Tuesday 9 October 2012

Newman, Hopkins, the Saints and Literature


It has been quite a fortnight for saints with a literary connection.

Today is the Memorial of Blessed John Henry Newman, the only novelist (I think) to have been recognised as a saint (see hereherehere and here for my earlier thoughts on Newman). Not that his work as a novelist (any more than St Thomas More's work as a writer) was what led to him being beatified.

Newman was an inspirational figure in all sorts of ways even during his own lifetime as I was reminded when I was in the Church of St Aloysius Gonzaga in Oxford this weekend, because not only did Newman preach there but it was also where Gerard Manley Hopkins, who was received into the Church by Newman, was a curate (see also here).

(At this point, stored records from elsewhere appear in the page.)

Estimates from a network trained on simulations for real and hypothetical materials.

## Zn₄Fe₂O₇ [C2/m, monoclinic], missing oxygen atom
ML-DFT-HSE06 results
remark: further charges may be stable
transition level above valence band (0/-1): 2.97 eV

## Na₃DyN₂ [P3̄m1, trigonal], calcium dopant on a dysprosium site
ML-DFT-HSE06 results
remark: further charges may be stable; 4f levels left out
transition level above valence band (0/-1): 0.39 eV

## Cd3TeS2 [Cc], Te on Cd's site
ML-DFT-HSE06 results
remark: further charges may be stable
transition level above valence band (0/-1): 1.55 eV

## Sr₄As₂O [I4/mmm, tetragonal], lithium dopant on a strontium site
ML-r²SCAN+rVV10 with HSE06 band edges results
remark: further charges may be stable
transition level above valence band (0/-1): 0.12 eV

## SrCa₅O₆ [C2/m, monoclinic], native oxygen interstitial
ML-DFT-HSE06 results
remark: further charges may be stable
transition level above valence band (0/-1): 3.12 eV

## Al6GaAu2N9 [Cc], N on Al's site
ML-DFT-HSE06 results
remark: further charges may be stable
transition level above valence band (0/-1): 1.69 eV

## Ge₃SeS₅ [P31m, trigonal], arsenic dopant on a sulfur site
ML-r²SCAN+rVV10 with HSE06 band edges results
remark: further charges may be stable
transition level above valence band (0/-1): 0.96 eV

## PdOF2 [Pca21], F on O's site
ML-r²SCAN+rVV10 with HSE06 band edges results
remark: further charges may be stable
transition level above valence band (0/-1): 1.86 eV

## BiSb₃O₉ [P2₁/m, monoclinic], tin dopant on an antimony site
ML-r²SCAN with HSE06 band edges results
remark: further charges may be stable
transition level above valence band (0/-1): 0.82 eV

## Ba₃Bi₄O₉ [P1̄, triclinic], potassium dopant on a barium site
ML-r²SCAN with HSE06 band edges results
remark: further charges may be stable
transition level above valence band (0/-1): 0.70 eV

## Cu6Zn3As4S12 [R3], N on S's site
ML-r²SCAN with HSE06 band edges results
remark: further charges may be stable
transition level above valence band (0/-1): 0.05 eV

## beryllium monoxide (BeO) [P6₃mc, hexagonal], missing beryllium atom
ML-PBE0 results
remark: further charges may be stable
transition level above valence band (0/-1): 2.18 eV

## Sr₃WN₄ [Pmn2₁, orthorhombic], carbon dopant on a nitrogen site
ML-r²SCAN with HSE06 band edges results
remark: further charges may be stable
transition level above valence band (0/-1): 1.53 eV

## scandium(III) nitride (ScN) [P6₃mc, hexagonal], scandium on the nitrogen site
ML-DFT-HSE06 results
remark: further charges may be stable
transition level above valence band (0/-1): 2.83 eV

## Cu₂WO₄ [P1̄, triclinic], zinc dopant on a copper site
ML-r²SCAN with HSE06 band edges results
remark: further charges may be stable
transition level above valence band (0/-1): 2.16 eV

## Na₃BN₂ [P2₁/c, monoclinic], vanadium dopant on a nitrogen site
ML-DFT-HSE06 results
remark: further charges may be stable
transition level above valence band (0/-1): 2.69 eV

## Be₁₂SiGeO₁₆ [Cmc2₁, orthorhombic], aluminum dopant on a silicon site
ML-r²SCAN with HSE06 band edges results
remark: further charges may be stable
transition level above valence band (0/-1): 1.69 eV

## M-europium tantalate, native tantalum interstitial
ML-DFT-HSE06 results
remark: further charges may be stable
transition level above valence band (0/-1): 3.73 eV

## Be₂Te₇Cl₆ [Pnnm, orthorhombic], selenium dopant on a chlorine site
ML-DFT-HSE06 results
remark: further charges may be stable
transition level above valence band (0/-1): 0.55 eV

## Mg₄PbO₅ [C2/m, monoclinic], carbon dopant on an oxygen site
ML-DFT-HSE06 results
remark: further charges may be stable
transition level above valence band (0/-1): 1.02 eV

## ordered Ba₀.₅Ca₂.₅Bi₂ [P3̄m1, trigonal], native bismuth interstitial
ML-DFT-HSE06 results
remark: further charges may be stable
transition level above valence band (0/-1): 0.37 eV

## tin sesquiselenide (Sn₂Se₃) [R3̄, rhombohedral], missing selenium atom
ML-DFT-HSE06 results
remark: further charges may be stable
transition level above valence band (0/-1): 0.55 eV

## cubic magnesium dioxide, hydrogen interstitial
ML-r²SCAN with HSE06 band edges results
remark: further charges may be stable
transition level above valence band (0/-1): 2.32 eV

## GaAlO₃ [Cmcm, orthorhombic], missing oxygen atom
ML-r²SCAN with HSE06 band edges results
remark: further charges may be stable
transition level above valence band (0/-1): 5.29 eV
Compound	Symmetry	System	Method	Result
nickel zinc silicide (Ni₃Zn₂Si)	#14	(102̄) facet	an ML model of the study of adsorption in HSE06 (starting from r2SCAN's structures)	energy of adsorption of CH₃ from the Heyd–Scuseria–Ernzerhof (HSE06) functional 0.58 eV
intermetallic Sr₃CuAg	#12	(113̄) facet	ML-RPBE	RPBE adsorption energy of H -0.48 eV
intermetallic Ba₁₀SrGaPd₄	#160	(0001) facet	an ML model of the study of adsorption in HSE06+D4 (starting from r2SCAN+rVV10's structures)	CO adsorption energy (HSE06+D4) -0.94 eV
Ir3Pt2P2	C2/m	(310) surface	an ML model of the study of adsorption in HSE06 (starting from r2SCAN+rVV10's structures)	ΔE_H* (HSE06) -0.71 eV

Estimates, from a fitted model

Each compound, then its ML-estimated volume per atom [Å³]
PdAg₂La₅, 30
Ti₂SiO₆, 11.3
Cd₆Yb₂Br₂Cl₂O₇, 17.4
FeNaBO₃, 10.8
Tl₆Rb₁₁I₂₉, 45
Mn2B4SN2, 10.2
EuNaCl₄ (#225), 26
Ga₂PClO₄, 15.6
SbH₉C₃SeCl₄, 15.1
KSrSF, 23
RbCu₀.₉₅Ag₀.₀₅Cl₃, 25
Cu2ScGaSe4, 22
SnCo₂CaO₆ (#148), 11.0
RePH₄O₄, 10.6
Ga₂V₃H₆Se₃O₉, 12.9
Si4BiH10SBr4O, 18.9
ScCe₃O, 25
Cs₃Bi₀.₉₆Sb₁.₀₄Cl₉, 34
TiNa₃HO₄, 12.8
Pd₂Fe₃SmO₈, 11.2
Zr6Pt9N7, 13.5
CsTiSbO5, 15.5
YK₃P₂S₈ (#14), 26
DySb₂Ru, 22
A fitted model's guesses for known or invented materials (not calculations):

We ran ML-HSE06 on interstitial Gd in GdSc3O6 [#19] (remark: further charges may be stable) and found that its transition level above valence band (+1/0) is 5.07 eV. When Y on Ba's site in BaZnP2OF8 [P1] is calculated with ML-HSE06 (remark: further charges may be stable), the transition level above valence band (+1/0) is 4.32 eV. When Mg on Hf's site in Hf3TiO8 [I-42m] is calculated with ML-r2SCAN with HSE06 band edges (remark: further charges may be stable), the transition level above valence band (+1/0) is 1.12 eV. We ran ML-HSE06 on Si at the N position in Al2(CN2)3 [#167] (remark: further charges may be stable) and found that its transition level above valence band (+1/0) is 2.65 eV.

Learned estimates of DFT results for materials that may not exist:

When the (31-1) surface of In2S3 [C2/m] is calculated with ML-r²SCAN+rVV10, the ionization potential is 6.4 eV. We ran ML-r²SCAN+rVV10 on Mg5As4 [Cmce] and found that its electron effective mass is 0.4 m_e. When AgMg(110) on top of zinc oxide (11−20) is calculated with ML-r²SCAN+rVV10 with HSE06 band edges, the electron barrier is 0.0 eV. We ran ML-hybrid DFT (HSE06) on La15YFe16O48 [R32] and found that its estimated band gap is 3.4 eV.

Output of a DFT surrogate for known or invented materials

| crystal | functional | remark | εs |
|---|---|---|---|
| Zn₂₃.₅Hf₁₈.₅Ti₃.₂O₃₀.₇N₂₄.₁ glass | ML-DFT-r2SCAN | a learned potential made the glass | 20.3 |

{"formula": "Sc (0001)/matlockite-type LaOCl (001)", "xc": "ML-r2SCAN+rVV10 with HSE06 band edges", "n-type Schottky barrier [eV]": 0.86}
{"formula": "La (111)/wurtzite-type ZnO (101̄0)", "xc": "ML-r2SCAN+rVV10 with HSE06 band edges", "n-type Schottky barrier [eV]": -0.34}
{"formula": "Re (0001)/orthorhombic perovskite-type YAlO₃ (010)", "xc": "ML-r2SCAN+rVV10 with HSE06 band edges", "n-type Schottky barrier [eV]": 3.85}
{"formula": "CuZn(110) on LaGaO3(120) (orthorhombic perovskite structure)", "xc": "ML-r2SCAN+rVV10 with HSE06 band edges", "n-type Schottky barrier [eV]": 2.37}
{"formula": "Ga (010)/lithium metasilicate-type Li₂SiO₃ (100)", "xc": "ML-r2SCAN+rVV10 with HSE06 band edges", "n-type Schottky barrier [eV]": 4.09}
{"formula": "CuAu(101) on SiO2(101) (α-cristobalite structure)", "xc": "ML-r2SCAN+rVV10 with HSE06 band edges", "n-type Schottky barrier [eV]": 4.11}
{"formula": "Ir (111)/BaO-ended cubic perovskite-type BaZrO₃ (001)", "xc": "ML-r2SCAN+rVV10 with HSE06 band edges", "n-type Schottky barrier [eV]": 2.52}
{"formula": "Ta (110)/scheelite-type LiYF₄ (112)", "xc": "ML-r2SCAN+rVV10 with HSE06 band edges", "n-type Schottky barrier [eV]": 3.61}
{"formula": "Pd (111)/orthorhombic perovskite-type NaTaO₃ (001)", "xc": "ML-r2SCAN+rVV10 with HSE06 band edges", "n-type Schottky barrier [eV]": 0.81}
{"formula": "Fe (110)/fluorite-type CaF₂ (110)", "xc": "ML-r2SCAN+rVV10 with HSE06 band edges", "n-type Schottky barrier [eV]": 3.70}
{"formula": "Al (001)/scheelite-type BaWO₄ (101)", "xc": "ML-r2SCAN+rVV10 with HSE06 band edges", "n-type Schottky barrier [eV]": 1.89}
{"formula": "Tl (0001)/β-NaFeO2-type MgSiN₂ (100)", "xc": "ML-r2SCAN+rVV10 with HSE06 band edges", "n-type Schottky barrier [eV]": 3.26}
Machine-learning estimates for possibly hypothetical materials (not first-principles results):

BaGe4O9 in P4332, at 300 K by ML-DFT-r2SCAN → isotopically pure lattice thermal conductivity 4.0 W m-1 K-1
lanthanum copper zinc phosphide LaCuZnP<sub>2</sub> in No. 5 by ML-r2SCAN+rVV10 → isotropic average of the lattice thermal conductivity tensor at 300 K without isotopic disorder (phonon Boltzmann equation, r2SCAN meta-GGA) 3.6 W m-1 K-1
CdAl<sub>4</sub>P<sub>4</sub>Se in No. 160, T/K = 300 by ML-r2SCAN+rVV10 → isotopically pure lattice thermal conductivity 16.1 W m-1 K-1
AgGaSiTe4 in I-4, temperature: 300 by ML-r2SCAN+rVV10 → isotropic average of the lattice thermal conductivity tensor at 300 K without isotopic disorder (phonon Boltzmann equation, r2SCAN meta-GGA) 2.57 W m-1 K-1
InAlOS<sub>2</sub> in No. 36, T/K = 300 by ML-r2SCAN+rVV10 → isotopically pure lattice thermal conductivity 7.5 W m-1 K-1
Li-Ti-Bi compound Li<sub>11</sub>TiBi<sub>5</sub> in No. 8, T/K = 300 by ML-r2SCAN+rVV10 → isotopically pure lattice thermal conductivity 1.68 W m-1 K-1
SrAl<sub>2</sub>Ga<sub>4</sub>Te<sub>4</sub>S<sub>6</sub> in No. 28, T/K = 300 by ML-r2SCAN+rVV10 → isotopically pure lattice thermal conductivity 1.20 W m-1 K-1
scandium gallium nitride ScGa<sub>35</sub>N<sub>36</sub> in No. 156, T/K = 300 by ML-DFT-r2SCAN → isotopically pure lattice thermal conductivity 128 W m-1 K-1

# Approximate values from a learned model for real and hypothetical materials

ML-r2SCAN gives AgAuIn2S4 in I-4 an ion-clamped dielectric constant (r²SCAN) of 8.4.
ML-r2SCAN predicts that Ti8Nb3SbO26 in #1 has an electronic contribution to the dielectric constant of 5.89.
ML-HSE06 predicts that Ag3PbF7 in #8 has an electronic contribution to the dielectric constant of 3.15.
ML-r²SCAN+U and HSE06 predicts that Ba3SrY8Cu4O20 in #6 has an electronic contribution to the dielectric constant of 4.10.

Estimates from a network trained on simulations for materials that may not exist.

Cs<sub>4</sub>MoH<sub>14</sub>Ir (space group C2/c) was studied in ML-DFT-HSE06, where its predicted minimum direct energy gap equals 2.91 eV.
Within ML-DFT-r2SCAN, CsGaW2O8 (space group C2/c) is found to have a highest zone-centre LO frequency of 1006 cm-1.
FeTiAsO6 (space group P42nm) was studied in ML-r²SCAN+U, where its C<sub>11</sub> equals 308 GPa.
V<sub>4</sub>Mo<sub>3</sub>Sn (space group P4/mmm) was studied in ML-DFT-r2SCAN, where its electronic density of states at the Fermi level N(E<sub>F</sub>) equals 0.570 per eV per atom.
Within ML-r²SCAN + SOC, Sr<sub>5</sub>As<sub>2</sub>P<sub>6</sub> (space group C2/m) is found to have a r2SCAN-calculated gap including spin-orbit effects of 1.32 eV.
Ruddlesden–Popper Ho<sub>2</sub>Ti<sub>2</sub>O<sub>5</sub>S<sub>2</sub> was studied in ML-r²SCAN shifted to the HSE06 gap, where its optical anisotropy Δn (589 nm) equals 0.027.
NpGe (space group Fm-3m) was studied in ML-r²SCAN+rVV10, where its solar absorptance α<sub>s</sub> (opaque) equals 54.1 %.
Within ML-r²SCAN+rVV10, PbH<sub>5</sub>C<sub>2</sub>AsO<sub>3</sub> (space group P-6m2) is found to have a vib. free energy (298 K) of 149 meV per atom.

| Compound | Symmetry | Theory | Result |
|---|---|---|---|
| Ir2Au | I4/mmm | ML-r²SCAN | minimum unscreened plasma energy over polarizations 6.10 eV |
| trigonal lithium tin oxide Li2SnO2 | P-3m1 | ML-r²SCAN | volume per atom 12.1 A^3/atom |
Crystal  System  Theory  Remark  Charge-state transition level (0/+) referenced to the VBM [eV]
zircon-type ErPO<sub>4</sub>  substitutional fluorine impurity at the oxygen site  ML-r2SCAN with HSE06 band edges  further charges may be stable; 4f levels left out  4.8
Approximate values from a learned model for known or invented materials:

- a-Hf0.51La0.49Ox: ML-r2SCAN+rVV10 (remark: a learned potential made the glass) density 7.7 g/cm³
- monoclinic Cu3GeO5(001) slab in P2/c, monoclinic: ML-r²SCAN ionization energy 6.1 eV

Formula & Space group & System & Theory & Remark & Result \\
\hline
amorphous Sb26Si8As21Te45 & - & - & ML-r2SCAN with HSE06's shift & a learned potential made the glass; this method failed a lab check & predicted optical gap E_opt from Tauc extrapolation 0.69 eV \\
face-centered cubic Zn & - & single gallium impurity atom & ML-r2SCAN & - & solution enthalpy referenced to the pure solute element 0.18 eV \\
amorphous SiO₂/HfO₂ interface modified by an oxide layer of 50 at.% Nd and 50 at.% Zr on a cation basis & - & - & ML-r2SCAN & a learned potential made the glass; this method failed a lab check; the HfO2 is largely crystalline & change in threshold voltage -0.350 V \\
Fm-3m Li2O(111) on R-3c GaF3(01-12) & - & - & ML-r2SCAN+rVV10 with HSE06 band edges & - & valence band lineup (film measured from the substrate) 6.15 eV \\
monolayer ZrS2 on Cr(110) & - & - & ML-r2SCAN+rVV10 & - & unrelaxed separation energy per unit area 2.90 J/m^2 \\
NaCuS2 & Cmcm & (110) surface, from the bulk band edges & ML-HSE06 & - & ionization energy 4.93 eV \\
Hf2NiN & P4/mmm & - & ML-r2SCAN & - & predicted Eg 0.00 eV \\
Pt-In-Sn compound Pt₄InSn & #215 & - & ML-r2SCAN & - & rigidity modulus 44.7 GPa \\
TlBaF₃ (thallium barium fluoride) & #140 & - & ML-r2SCAN & - & rigidity modulus 15.1 GPa \\
C₇H₈CuN₄S₂ & #2 & - & ML-r2SCAN+rVV10 & - & bulk modulus K 15.6 GPa \\
Ge/Al0.6875Ga0.3125As0.875P0.125 on Ge(110) & - & - & ML-HSE06 + SOC & this method failed a lab check & valence band lineup (first layer measured from the second layer) 1.10 eV \\
AlN (0001̄)/WC interface & - & - & ML-r2SCAN with HSE06 band edges & this method failed a lab check & Schottky barrier Φn 2.57 eV \\
Ag₂ZnMnO₄ (silver zinc manganese oxide) & #10 & - & ML-r2SCAN+U & - & mh 1.23 m_0 \\
amorphous Tm₀.₉Y₀.₁O₁.₅ gate dielectric on GaN & - & - & ML-r2SCAN with hybrid band edges & a learned potential made the glass; this method failed a lab check; 4f levels left out & conduction band lineup (insulator measured from the semiconductor) 1.34 eV \\
junction between SrSnO₃ and YScO₃ on CaZrO₃(001) & - & - & an ML model of a dielectric-dependent hybrid + SOC & this method failed a lab check & conduction band lineup (second layer measured from the first layer) 3.01 eV \\
monolayer WSe2 on Td-MoTe2 & - & - & ML-r2SCAN+rVV10 & - & unrelaxed separation energy per unit area 0.27 J/m^2 \\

{"formula": "HfTe2", "sg": "P-3m1", "case": "neutral Hf-site vacancy, Hf-rich", "xc": "ML-r2SCAN+rVV10", "formation energy [eV]": 4.70}
{"formula": "HgCdTe2", "sg": "Pbcn", "case": "neutral Te-site vacancy, Te-rich", "xc": "ML-r2SCAN+rVV10", "formation energy [eV]": 1.47}
{"formula": "Ca5In6O14", "sg": "Cmc2_1", "case": "neutral O-site vacancy, O-rich", "xc": "ML-DFT-r2SCAN", "formation energy [eV]": 3.83}
{"formula": "K2SiP2", "sg": "Ibam", "case": "neutral K-site vacancy, K-rich", "xc": "ML-r2SCAN+rVV10", "formation energy [eV]": 2.37}
{"formula": "Tm15Co16Ir17", "sg": "F-43m", "case": "neutral Ir-site vacancy, Ir-rich", "xc": "ML-DFT-r2SCAN", "formation energy [eV]": 0.46}
{"formula": "CuGa12O19", "sg": "P6_3/mmc", "case": "neutral O-site vacancy, O-rich", "xc": "ML-DFT-r2SCAN", "formation energy [eV]": 3.74}
{"formula": "CdMg3O4", "sg": "P3m1", "case": "neutral O vacancy, O-rich", "xc": "ML-DFT-r2SCAN", "formation energy [eV]": 3.45}
{"formula": "Cs2Os3O5Br7", "sg": "C222_1", "case": "neutral O-site vacancy, O-rich", "xc": "ML-DFT-r2SCAN", "formation energy [eV]": 3.54}
{"formula": "IrPd2Ga2", "sg": "Cmmm", "case": "neutral Pd vacancy, Pd-rich", "xc": "ML-DFT-r2SCAN", "formation energy [eV]": 1.04}
{"formula": "Th6GaTe2S3", "sg": "C2/m", "case": "neutral Ga-site vacancy, Ga-rich", "xc": "ML-r2SCAN+rVV10", "formation energy [eV]": 2.69}
{"formula": "Mg11As4S5", "sg": "I-4m2", "case": "neutral S-site vacancy, S-rich", "xc": "ML-DFT-r2SCAN", "formation energy [eV]": 4.90}
{"formula": "Li2Ge3O7", "sg": "P2_1/m", "case": "neutral O-site vacancy, O-rich", "xc": "ML-DFT-r2SCAN", "formation energy [eV]": 3.68}
{"formula": "CaNiZnF6", "sg": "Cmcm", "case": "neutral Ni-site vacancy, Ni-rich", "xc": "ML-DFT-r2SCAN", "formation energy [eV]": 6.19}
{"formula": "Ba6Au2Si9", "sg": "Fmm2", "case": "neutral Ba vacancy, Ba-rich", "xc": "ML-DFT-r2SCAN", "formation energy [eV]": 2.93}
{"formula": "TlCuPS3", "sg": "P21/c", "case": "neutral Cu vacancy, Cu-rich", "xc": "ML-r2SCAN+rVV10", "formation energy [eV]": 0.94}
{"formula": "Ac3Al2ScO9", "sg": "P21/c", "case": "neutral Ac vacancy, Ac-rich", "xc": "ML-DFT-r2SCAN", "formation energy [eV]": 13.00}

In recent days we have remembered St Francis of Assisi (4th October) about whom the novelist Julien Green (among many others) has written, Blessed Columba Marmion (3rd October) whose Christ in His Mysteries (available here for free in French and here for a price in English translation) inspired Messiaen's Vingt regards sur l'enfant Jesus, and the Holy Guardian Angels (2nd October), whom I mentioned the other day. And that's without even starting on those great writers: St Therese of the Child Jesus and St Jerome.

I should also mention Henry Garnett's The Blood Red Crescent and the Battle of Lepanto in connection with the Memorial of Our Lady of the Rosary last Sunday.

That should keep us going for a while.